Ex-HMRC boss Dave Hartnett to be grilled over HSBC Swiss tax dodgers
FORMER HM Revenue & Customs chief Dave Hartnett is to be grilled tomorrow by MPs over why he failed to prosecute more HSBC customers for alleged tax evasion.
Hartnett is set to appear before the Public Accounts Committee and chairwoman Margaret Hodge is expected to take him to task for failing to do more with a list, leaked in 2010, of 6,000 former clients of HSBC’s Swiss private bank.
So far only one individual has been successfully prosecuted.
After he retired from HMRC in 2012, Hartnett advised HSBC on financial crime and in 2013 became an adviser to accountancy giant Deloitte.

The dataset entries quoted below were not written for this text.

| crystal | space group | functional | depth of the opposite-spin VBM below the overall VBM [eV] | opposite-spin conduction band edge above the CBM [eV] |
|---|---|---|---|---|
| LiTl2GdCl6 (lithium thallium gadolinium chloride) | P-1, No. 2 | r²SCAN+rVV10 | 0.01 | 0.41 |
| KVP4O12 | C2/m, No. 12 | r²SCAN+U | 1.55 | 1.24 |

Calculated properties

Crystal; Symmetry; Functional; Result
Sc3MgGa2; P4/mmm; HSEsol; computed band gap 0.00 eV
GaCuOS; #166; DFT-r2SCAN; formation energy -0.82 eV per atom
Compound, Space group, Method, Remark, Mixing enthalpy with respect to Pm-3m BaRa3F8 and Pm-3m BaPb3F8 [meV atom⁻¹]
tetragonal BaRaPb2F8, "P4/mmm, no. 123", SCAN, doubtful: it includes the strain energy of another functional's geometry, 12.59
First-principles data

[r2SCAN meta-GGA] rhombohedral Hg1 O8 Sr4 Zn3 [R3̄m]: hole effective mass (harmonic mean over directions) = 1.354 m_0, energy relative to the composition-weighted average of SrZnO₂ and SrHgO₂ in their R3̄m forms = 7.159 meV/atom
[r2SCAN meta-GGA] rhombohedral Al1 Cr3 Hf2 [R3̄m], Al(Hf)× defect, 24-atom cell: avg. 1NN radial relaxation around the defect (+ outward, − inward) = -0.002 Å, displacement d_max of the most displaced host atom = 0.061 Å
[r²SCAN+D3(BJ)] rhombohedral H2 S2 Se1 Th2 [R3̄m], atomically thin sheet, 3 layers (remark: doubtful): hole effective mass (harmonic mean over directions) = 0.971 m_0
[r2SCAN meta-GGA] cubic barium disilicide (BaSi₂) [P4₃32], Ca(Ba) defect, 1 in 16: lattice parameter along the a axis = 6.715 Å, average nearest-neighbor distance at the 8-coordinate dopant site = 3.315 Å, relative change in volume per atom = -0.993 %
[GGA-PBEsol] EuHg3 [P63/mmc] (remark: not the ground state): C33 = 88.62 GPa, C44 = 16.35 GPa, highest spin moment of any atom = 6.826 μB, ν_VRH = 0.386, speed of sound (longitudinal, polycrystalline) = 2.300 km/s, transverse wave speed c_T in a polycrystalline solid = 0.992 km/s
[EAM (force field)] tetragonal Fe2 Ni1 Pd1 [I4/mmm]: minimum optical phonon frequency ω_min at the Γ point (imaginary modes negative) = 145.4 cm^-1
[DFT-LDA] RhAsS [P213], (110) surface, 8.1 Å film (remark: doubtful): electron work function = 4.82 eV
[r²SCAN+rVV10] cubic Co1 Ge1 Mg1 Ru1(1 1 0) surface [F4̄3m], 6.3 Å film (remark: doubtful: the cells may be in different spin or electronic states, so their differences needn't come from the stated change): electron work function = 4.20 eV
[r2SCAN meta-GGA] monoclinic Pd8 Sb1 Te2(1 0 0) surface [C2/m], 14.2 Å film: electron work function = 4.56 eV
[r²SCAN+D3(BJ)] trigonal C1 Mo4 N4 Ta1 [P3m1]: electronic DOS in a window of about ±0.4 eV centered on the Fermi energy = 0.391 states/eV per atom
[r²SCAN+D3(BJ)] Bi1 I2 O2 Y1, Br(I) defect (next to 1 Bi, 4 I, 4 O and 4 Y) in a sheet, 1 in 8: substitution energy E_sub = -0.55 eV
[GGA-PBEsol] tetragonal Fe1 Pt2 W1 [I4/mmm]: speed of sound (longitudinal, polycrystalline) = 5.069 km/s, transverse wave speed c_T in a polycrystalline solid = 2.762 km/s, θ_D from elastic constants = 380.2 K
Calculated properties

With DFT (PBEsol), we obtain for Pb2SeSrTe2 (space group #71) a m_h* (harmonic average over directions) of 0.181 m0, a Hill shear modulus of 23.24 GPa, a VRH-averaged elastic modulus E of 59.36 GPa, an ω_max(Γ) of the simulation cell of 131.8 1/cm, an energy of mixing ΔE_mix (reference states: SrPb2Te3 and SrPb2Se3, both in space group Immm) of 13.07 meV/atom and an isotropic Poisson ratio (VRH) of 0.277.

With DFT (r2SCAN), we obtain for substitutional zinc on the gold site (Zn_Au) in AuKPRb (space group #11) (site fraction 1/8) a length of lattice vector a of 6.141 Å, a unit cell dimension b of 6.124 Å, a c-axis length of 6.496 Å, an average distance from the impurity site to the 2 nearest atoms of 2.280 Å and a per-atom volume change ΔV/V_0 of -1.362 %.

With PBEsol+DMFT, we obtain for Fe5Ga3 (space group Cmmm) a maximum PM-phase persistent d-shell moment of 1.714 Bohr magnetons and a maximum equal-time d-shell moment of 2.288 Bohr magnetons.

With hybrid DFT (HSE06), we obtain for orthorhombic CaO3Ti (space group #62) a computed widest gap in the density of states around E_F of 3.941 eV and a computed energy gap between occupied and unoccupied states of 3.941 eV. As measured, it has a band gap of 3.49 eV (perovskite, commercial sample).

DFT results

- Y2ScGaN4 (Pmmm, No. 47): M06-SX theoretical Eg (direct) 1.834 eV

CuAlTe2 (Pm) by r2SCAN+rVV10 → Cu 3d orbital occupancy per atom 9.8, occupied Cu 3d band center relative to the valence band maximum -2.77 eV, Al 3p orbital occupancy per atom 2.0, Te 5s orbital occupancy per atom 1.7, occupied Te 5s band center relative to the valence band maximum -11.45 eV, Te 5p orbital occupancy per atom 4.4
Li2Ba2SbAs (P-6m2) by r2SCAN+rVV10 shifted to the HSE06 gap → refractive index extrapolated to infinite wavelength 2.87, optical permittivity ε_opt 8.25, real part of the complex refractive index at 589 nm 3.83, optical anisotropy Δn in the long-wavelength limit 0.181, Δn(589 nm) 0.288, direct-transition absorption onset at α = 1 × 10⁴ cm⁻¹ 1.52 eV
Rb2NaUSe4 (P2/m, No. 10) by r2SCAN+rVV10 shifted to the HSE06 gap → refractive index extrapolated to infinite wavelength 2.30, optical permittivity ε_opt 5.28, real part of the complex refractive index at 589 nm 2.56, optical anisotropy Δn in the long-wavelength limit 0.293, Δn(589 nm) 0.471, direct-transition absorption onset at α = 1 × 10⁴ cm⁻¹ 1.89 eV
RhIn5 (I4/mcm, No. 140) by DFT-r2SCAN → heat of formation -0.26 eV/atom
Ba4UPu3O12 (P-1) by r2SCAN+U → site-resolved magnetic moment (U) 0.91 μB
BiCm3Sn4O14 (R-3m, No. 166) by DFT-r2SCAN → Bi 6s orbital occupancy per atom 1.9, occupied Bi 6s band center relative to the valence band maximum -8.66 eV, Bi 6p orbital occupancy per atom 1.2, occupied Bi 6p band center relative to the valence band maximum -4.32 eV, occupation number n_6d per Cm atom 1.1, occupied Cm 6d band center relative to the VBM -3.47 eV
PrCuSn2 (Cmcm, No. 63) by DFT-r2SCAN → shortest Cu–Sn bond length 2.49 Å, shortest Pr–Sn bond length 3.39 Å
RbZnRhF6 (Imma) by r2SCAN shifted to the HSE06 gap → refractive index extrapolated to infinite wavelength 1.58, optical permittivity ε_opt 2.50, real part of the complex refractive index at 589 nm 1.60, optical anisotropy Δn in the long-wavelength limit 0.047, Δn(589 nm) 0.067, Abbe number V_d 30
Nb4VIr5 (P4/mmm, No. 123) by DFT-r2SCAN → Nb 4d orbital occupancy per atom 4.2, occupied Nb 4d band center relative to the Fermi level -2.69 eV, V 3d orbital occupancy per atom 3.8, occupied V 3d band center relative to the Fermi level -2.60 eV, Ir 5d orbital occupancy per atom 7.9, occupied Ir 5d band center relative to the Fermi level -3.33 eV
CaYO2Cl (C2/m, No. 12) by DFT-r2SCAN → hole mass along the b-axis 2.0 m₀, hole effective mass at 17 degrees from the crystallographic a direction 2.4 m₀, effective hole mass along a direction tilted 17° from the normal to the a–b plane 10 m₀
Y2Sc2C2N (C2/m, No. 12) by DFT-r2SCAN → electric field gradient V_zz at C 1.36 ×10²¹ V/m², asymmetry parameter η of the C EFG tensor 0.13, electric field gradient V_zz at N -2.22 ×10²¹ V/m², asymmetry parameter η of the N EFG tensor 0.21, abs(C_Q) for N 1.10 MHz, highest N NQR frequency 0.881 MHz
CoU2F10·8H2O (P2_1/c, No. 14) by r2SCAN+U+rVV10 → Bader volume averaged over Co sites 9.3 Å³, Bader volume averaged over U sites 14.9 Å³, Bader volume averaged over O sites 16.8 Å³, Bader volume averaged over H sites 1.7 Å³, Bader volume averaged over F sites 13.2 Å³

Within optB88-vdW//r2SCAN+rVV10, a full inhibitor layer of 1-hexyne (bound by BuCCH + OH* → C6H9* + H2O) on amorphous HfO2 with 6.7 OH per nm² (1.19 nm² cell, 5.0 molecules per nm²) (remark: r2SCAN+rVV10 missed its lab check on layers' densities and losses; one patch of a glass that a learned potential made; the full layer is unfavourable at 200 °C and 100 Pa) is found to have a mean reaction energy per molecule of 0.60 eV and a reaction energy of putting back the most weakly held molecule of 0.63 eV.
A full inhibitor layer of 1,2,4-triazole (bound by triazole → C2H3N3*) on clean ruthenium (0001) surface (1.57 nm² cell, 3.8 molecules per nm²) was studied in optB88-vdW//r2SCAN+rVV10 (remark: r2SCAN+rVV10 missed its lab check on layers' densities and losses), where its mean reaction energy per molecule equals -2.95 eV and its reaction energy of putting back the most weakly held molecule equals -2.94 eV.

Calculated properties

[mBEEF] Ni2RhAl3 in P3m1: average volume per atom = 13 Å3/atom
[SCAN] BiMgRbCl6 in P312, No. 149: absorption edge at α = 10 μm⁻¹ = 4.373 eV, 589 nm reflectivity = 9.447 %, index of refraction at 589 nm = 1.887, optical constant k at λ = 589 nm = 0.000, index of refraction at 193 nm = 0.935, optical constant k at λ = 193 nm = 0.950
[HSE06] BiPd2Te3 in P-3m1, No. 164: near-Fermi-level density of states (DOS, window half-width ≈ 0.4 eV) = 0.415 states/eV per atom
[rVV10] C5H6N2O4 in P-1, No. 2, at 6 GPa: average volume per atom = 8 Å3/atom
[r²SCAN] CoAuSn2 in P-3m1: average volume per atom = 19 Å3/atom
[BLYP] CuNaS in P63/mmc, No. 194: orientationally averaged effective hole mass (harmonic average) = 0.271 m0
[SG4] TiGe in P4/mmm (remark: doubtful: the cell is unstable against strain in DFT): elastic modulus C11 = 218.4 GPa, elastic modulus C12 = 66.64 GPa, elastic modulus C13 = 98.73 GPa, elastic modulus C33 = 226.7 GPa, elastic modulus C44 = 40.21 GPa
[LDA] Rb3K3H4F2 in C2, No. 5: calculated minimum direct band gap = 3.346 eV
[EAM (force field)] Pd4Pt3 in R3, No. 146: modulus of rigidity (Hill average) = 64.30 GPa, E_VRH = 178.5 GPa, elastic modulus C11 = 365.2 GPa, elastic modulus C12 = 223.5 GPa, elastic modulus C13 = 207.8 GPa, elastic modulus C33 = 374.0 GPa
[AM05] Pt4IrCo in Cmmm, No. 65: magnetic moment per atom = 0.5 μ_B/atom
[PBEsol] Co4NbB2 in Cmmm, No. 65, no spin: cell parameter a = 3.356 Å, cell parameter along the b axis = 11.89 Å, unit-cell edge length c = 3.358 Å, density = 8.681 g cm⁻³, ⟨dNN⟩ = 2.054 Å
[r²SCAN] PbBaBr in R-3m, No. 166: calculated energy band gap = 0.0 eV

He is best known for a series of disasters that befell HMRC under his watch.
In 2010 he was widely attacked for refusing to apologise after it emerged that six million people either had too much or too little tax deducted due to errors in the pay-as-you-earn system.
He later issued an unreserved apology.
In 2011, HMRC admitted that 1.2 million taxpayers were owed an average of £600 after it gave them the wrong tax codes.
In October 2007, a HMRC official lost two child-benefit discs containing the personal details of 25 million people and in July 2011 it emerged that it could not send reminder letters to people to pay their taxes because it had run out of letterheaded paper.